When selecting a provider to assist in major currency transactions, it is not purely about getting the most cost-effective currency exchange. Many steps need to take place, which will depend on the individual jurisdiction, with a key step being the exchange of currency.
Working with experts to guide those buying or selling property through these steps is essential to avoid potentially costly compliance errors.
Take the US as an example. FIRPTA currently allows the US Internal Revenue Service (IRS) to withhold for potential capital gains tax (CGT) up to 10% of the proceeds of a sale below $1 million, and 15% for proceeds of $1 million and above. Working with lawyers and tax experts who understand this piece of legislation – who are familiar with its exceptions, and who are up-to-date on any changes and their impact on disposing of US real estate assets – is essential to reduce risk.
Or France. Here, proceeds of a sale must be earmarked for a French account held by the notary from which any CGT is paid before transfer abroad into a different currency.
Then, of course, any company active in FX is well aware that the ownership of property can be a sensitive issue. The buying and selling of residential property can particularly attract strict regulation with homeownership often being a political issue in many countries.

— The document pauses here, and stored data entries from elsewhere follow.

InGaY4P6 (Cm)

This crystal was derived from InGaAl4N6 (Cm; itself made from AlN by substitution) by replacing Al by Y, then replacing N by P.

We optimised the atoms and lattice with plane-wave r2SCAN in our DFT code, keeping the symmetry. We then ran G0W0@r2SCAN (VASP) on the result. For comparison we relaxed it with PBEsol (our DFT code).

Computing times, on virtual CPUs of a shared AMD EPYC server
Method | k-points | One run
r2SCAN (our DFT code) | 6×6×3 | 2.1 min on 1 CPU
r2SCAN (VASP) | 6×6×3 | not given
PBEsol (our DFT code) | 6×6×3 | 78 s on 1 CPU
MS0 (VASP) | 6×6×3 | not given
r2SCAN+SOC (our DFT code) | 6×6×3 | 2.5 min on 2 CPUs
HISS (our DFT code) | 3×3×2 | 1.9 min on 1 CPU
HSE06 (our DFT code) | 6×6×3 | 81 s on 6 CPUs
G0W0@r2SCAN (VASP) | 3×3×2 | not given
evGW@r2SCAN (VASP) | 3×3×1 | not given
One run is the wall time to compute the 12-atom cell from scratch, at fixed geometry with those k-points, plus any analysis of its bands, orbitals and charges, which differs between methods.

The G0W0@r2SCAN gap is rough, as its basis and k-mesh aren't fully converged. The formation energy's elemental references include orthorhombic P.

Method | Band gap (eV) | Formation energy (eV/atom) | Volume per atom (Å³)
r2SCAN | 0.11 | −1.056 | 26.26
G0W0@r2SCAN | 0.54 | n/a | n/a
PBEsol | 0.00 | −0.858 | 25.45

The r2SCAN gap is so narrow that the bands may be crossed or inverted. evGW@r2SCAN tends to overestimate gaps. The self-consistent evGW@r2SCAN in the program VASP gives a band gap of 0.62 eV.

At 0 K, PBEsol finds it unstable against strain.

The crystal is monoclinic (Cm). Its primitive cell in extended XYZ format, in Å:
12
Lattice="0 -4.3821 0 -7.0473 2.1911 -0.8107 1.2564 0 -10.0613" pbc="T T T"
P -4.282 -2.191 -8.604
P -3.432 0 -1.079
P -0.319 -2.191 -1.718
P -5.217 -2.191 -4.945
P -1.989 0 -4.738
P -0.414 -2.191 -7.787
Y -5.028 0 -10.037
Y -4.69 0 -3.583
Y 0.364 0 -6.339
Y -2.819 -2.191 -6.191
Ga -1.3 0 -2.423
In -1.936 -2.191 -9.814

Y has 5 P at 2.63 to 3.06 Å; In has 4 P at 2.53 to 2.64 Å; Ga has 4 P at 2.42 to 2.52 Å.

In the case of Australia, purchases by foreign companies, residents, temporary residents and short-term visa holders require approval from the Foreign Investment Review Board (FIRB). Purchases are permitted in some circumstances for investment properties, covering new buildings or vacant land, but not for established properties. However, an exception is made for an established property if it is being redeveloped.

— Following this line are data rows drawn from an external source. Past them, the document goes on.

LaNi2Ge (Cmcm)

This crystal was derived from LaPt2Ge (Cmcm; itself a constructed crystal) by replacing Pt by Ni.

How was it computed?
The geometry is from r2SCAN (our DFT code, 500 eV cutoff) under symmetry constraints. Values from the hybrid HSE06 (our DFT code) and PBEsol (our DFT code) follow a separate relaxation.

Computing times, on virtual CPUs of a shared AMD EPYC server
Method | k-points | One run
r2SCAN (our DFT code) | 10×10×10 | 3.1 min on 1 CPU
PBEsol (our DFT code) | 10×10×10 | 95 s on 1 CPU
HISS (our DFT code) | 8×8×8 | 97 s on 12 CPUs
HSE06 (our DFT code) | 8×8×8 | 75 s on 12 CPUs
RPA@r2SCAN (VASP) | n/a | not given
One run is the wall time to compute the 8-atom cell from scratch, at fixed geometry with those k-points, plus any analysis of its bands, orbitals and charges, which differs between methods. The RPA's time for a cell covers about twenty starts of its program, on the primitive cell and several k-meshes, which count as one run.

The properties listed below are for a state with no moment on Ni. HSE06 tends to make a metal's bands too wide and its moments too large, so a GGA is often nearer to measurement. The density of states is a broadened average over interpolated bands, and can be 20% or more from the value at the Fermi level itself.

Where are the atoms?
data_LaNi2Ge
_symmetry_space_group_name_H-M 'Cmcm'
_symmetry_Int_Tables_number 63
_cell_length_a 4.082
_cell_length_b 17.35
_cell_length_c 4.042
_cell_angle_alpha 90
_cell_angle_beta 90
_cell_angle_gamma 90
loop_
_atom_site_label
_atom_site_fract_x
_atom_site_fract_y
_atom_site_fract_z
Ge1 0 0.3202 0.25
La1 0 0.1015 0.25
Ni1 0 0.4621 0.25
Ni2 0 0.2484 0.75

What does the calculation predict?
Property | Method and value
Formation energy (eV/atom) | r2SCAN gives −0.556, HSE06 gives −0.570, PBEsol gives −0.580
Volume per atom (Å³) | r2SCAN gives 17.89, HSE06 gives 17.89, PBEsol gives 17.38
Bulk modulus (GPa) | PBEsol gives 112
Density of states at E_F (states/eV per atom) | r2SCAN gives 0.72, HSE06 gives 0.55, PBEsol gives 0.76
Shear modulus (GPa) | PBEsol gives 31
Debye temperature from elasticity (K) | PBEsol gives 256

It has no band gap in r2SCAN, and the states at the Fermi level are mainly Ni d and La d. It has none in HISS or HSE06 either.

What is known of its stability?
At 0 K, PBEsol finds no imaginary vibration at the zone centre. The RPA's numerical error is about 5 meV per atom in a crystal with a clear gap and 15 in one without, or at times three times that, so it doesn't resolve smaller differences. Its formation energies count from magnetic elements whose own energies can be 0.1 to 0.2 eV per atom off. In RPA@r2SCAN (VASP), at the r2SCAN geometry, this crystal's formation energy from the elements is −0.538 eV/atom.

The rules are different for commercial property and approval by the FIRB is a lot simpler than for residential property.
Navigating that yourself, even as a company with teams of legal experts, can be a pretty daunting task. Working with a network of property experts, including an FX payments and software firm like The Redpin Group, can be incredibly useful, ultimately saving you time and money.
How exactly does software and FX payments fit in?
Well, for example, some jurisdictions implement exchange controls. South Africa requires all incoming and outgoing funds for buying and selling property to be formally recorded with the South Africa Reserve Bank (SARB). Our in-house exchange control team has a comprehensive understanding of what is needed to complete reporting while also compiling the requisite documentation for future use by the client upon entry and exit to South Africa.
Another example of where an increased focus on software can connect the dots is anti-money laundering (AML). AML is an important regulatory, albeit arduous, process. It too often remains unnecessarily manual at a time when software can both speed it up and ensure a higher level of accuracy and transparency, streamlining the process and reducing risk for some of the key players in the property purchase process such as legal firms and lenders.
Finally, banks, lawyers and other bodies involved in overseas property transactions are increasingly stipulating that they only deal with currency exchange firms authorised by internationally recognised authorities such as the UK’s Financial Conduct Authority (FCA).
The Redpin Group includes FCA-authorised Electronic Money Institutions (EMIs) with the authority to move funds globally. EMIs are required to safeguard client monies by holding them in a segregated client accounts, separate from their own business, and which are designed to protect client funds in the event of the company’s insolvency or the insolvency of the banks used to hold client funds.
Redpin exists to connect the dots – and, in property FX, there are plenty of dots. While it’s not always necessary to work with a business like ours, you might find it actually saves you a lot of money (and from a lot of sleepless nights).
Please note that this blog doesn’t contain legal or investment advice. It’s very important that you always get independent legal and tax advice before entering any property transaction.